Interesting article…I don’t agree with many points, but thought I’d throw it out there for discussion. Some points he makes hold some validity…

http://jesusphreak.infogami.com/blog/why_py

i think this is worth reading. his points about speed and language support deserve consideration.

for what it's worth, ruby 2.0 is supposed to improve the speed situation somewhat:

http://wiki.rubygarden.org/Ruby/page/show/Rite

"when it becomes available"

-faisal

"you have Python being used at places like NASA using tools such as NumPy, and Google."

appealing to authority isn't a valid argument.

Interesting article....I don't agree with many points, but thought I'd throw it out there for discussion.

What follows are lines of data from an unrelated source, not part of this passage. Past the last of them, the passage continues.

Relaxed surfaces of Hf2C (R-3m)

Miller indices refer to the conventional cell with roughly a = 3.3 Å, c = 15.7 Å. A slab's termination, or an adsorbate's site, needn't be the most stable one. Unless it was free, the lattice is the bulk crystal's, which may come from another functional.

A (0001) slab (3 C and 6 Hf atoms), relaxed in r2SCAN+D4:
9
Lattice="3.2817 0 0 -1.6409 2.8421 0 0 0 27.9383" pbc="T T F"
Hf 0 0 7.506
C 0 1.895 8.715
Hf 1.641 0.947 9.988
Hf 0 1.895 12.732
C 1.641 0.947 13.969
Hf 0 0 15.206
Hf 1.641 0.947 17.951
C 0 0 19.223
Hf 0 1.895 20.432

A (1 0 -1 10) slab (10 C and 20 Hf atoms), relaxed in r2SCAN+D4:
30
Lattice="3.2817 0 0 0 10.8215 0 0 0 28.6161" pbc="T T F"
Hf 0 5.657 7.582
C 1.641 4.251 8.102
Hf 0 2.926 8.92
Hf 1.641 8.121 8.857
C 0 6.744 9.498
Hf 1.641 5.28 10.194
Hf 0 10.686 10.255
C 1.641 9.238 10.802
Hf 0 7.804 11.496
Hf 1.641 2.297 11.616
C 0 0.855 12.261
Hf 1.641 10.251 12.868
Hf 0 4.784 13
C 1.641 3.352 13.628
Hf 0 1.918 14.251
Hf 1.641 7.285 14.366
C 0 5.85 14.988
Hf 1.641 4.419 15.616
Hf 0 9.773 15.748
C 1.641 8.347 16.355
Hf 0 6.906 17
Hf 1.641 1.398 17.12
C 0 10.787 17.814
Hf 0 3.923 18.422
Hf 1.641 9.338 18.361
C 1.641 2.459 19.118
Hf 1.641 6.277 19.696
Hf 0 1.082 19.759
C 0 4.952 20.514
Hf 1.641 3.546 21.034

A (10-14) slab (7 C and 14 Hf atoms), relaxed in r2SCAN+D4:
21
Lattice="3.2817 0 0 0 6.4589 0 0 0 28.8899" pbc="T T F"
C 1.641 4.852 7.48
Hf 0 6.372 7.636
Hf 0 3.324 7.692
Hf 1.641 4.873 9.82
C 0 0.006 9.856
Hf 1.641 1.551 9.859
Hf 0 0.11 12.105
C 1.641 1.68 12.131
Hf 0 3.24 12.195
Hf 1.641 1.774 14.407
C 0 3.335 14.445
Hf 1.641 4.896 14.482
Hf 0 3.43 16.695
Hf 0 0.1 16.785
C 1.641 4.99 16.759
C 0 0.205 19.034
Hf 1.641 5.118 19.03
Hf 1.641 1.796 19.07
Hf 0 3.346 21.197
Hf 0 0.298 21.254
C 1.641 1.818 21.41

A (10-17) slab (9 C and 18 Hf atoms), relaxed in r2SCAN+D4:
27
Lattice="3.2817 0 0 -1.6409 8.4459 0 0 0 29.8522" pbc="T T F"
Hf -0.001 7.252 7.571
C 1.64 5.776 7.846
Hf -0.001 4.335 8.447
Hf -0.001 1.058 9.266
C -0.001 8.013 9.623
Hf 1.64 6.457 10.083
Hf 1.64 3.272 11.009
C -0.001 1.747 11.411
Hf 1.64 0.239 11.794
Hf 0 5.504 12.79
C 1.64 3.99 13.161
Hf -0.001 2.475 13.554
Hf 1.641 7.727 14.537
C 0 6.214 14.926
Hf 1.641 4.702 15.315
Hf 1.641 1.508 16.298
C 1.641 8.439 16.691
Hf 0 6.925 17.062
Hf 0.001 3.744 18.059
C 1.642 2.236 18.441
Hf 0.001 0.711 18.843
Hf 1.642 5.971 19.769
C 0.001 4.416 20.229
Hf 1.642 2.925 20.586
Hf 0.001 8.094 21.406
C 1.642 6.652 22.006
Hf 0.001 5.177 22.282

Some points he makes hold some validity...

yeah. i disagree as well. ive used python for a few months, after switching off of perl and before switching to ruby, and what annoyed me most was the annoying C++-ness of the whole thing. the weird __self__.__init__ looking crap, the mandatory indenting (and combined with not much use of inline blocks and yield like is so common with TCL or Ruby, meanas you quickly have ot deal with its confusing OO system (for me anyways) and continaully refactor into tiny defs to avoid ending up with lines that dont start halfway across the screen). plus stuff like i == a ? b : c didnt even work (although i was told in their IRC chan it was being added)..

theyre both slow. if you want fast, and dont like C, try OCaml..

disagree on the library support too. they both have wide support these days

plus pythons re suport is really _Weird_ compared to perl or ruby

whoever thought re.compile(r"" + junk + "",re.I) was better than /junk/i was smokin somethin

Yeah, and NASA also lost a couple of Mars landers... hmmmmm.

jdonnell wrote:

That wasn't Python, it was Martian anti-aircraft fire.

-faisal

The bigger problem I see with this guy’s article is that he doesn’t take into account timelines. Python has a few years over Ruby when it comes to ‘going mainstream’, so obviously the library support isn’t going to be there. Also, libraries only show up when people need them, and choose to release them to the public. Give Ruby the same amount of time Python has, and the libraries will come.

Personally, I hate some of the core choices made in Python. For one: not starting out as OO, resulting in global-level functions like len(), file(), etc which are not obvious. Also the choice of the backtick operator to mean convert-to-string is quite the sore point to me right now. I’ve become addicted to blocks; Python lambda’s just don’t cut it, besides them being very difficult to understand for a newb.

I’m quite confident that speed issues will be taken care of with the release of 2.0 and YARV (or whatever it’s called then). This also goes back to the time issue, but we all know that here.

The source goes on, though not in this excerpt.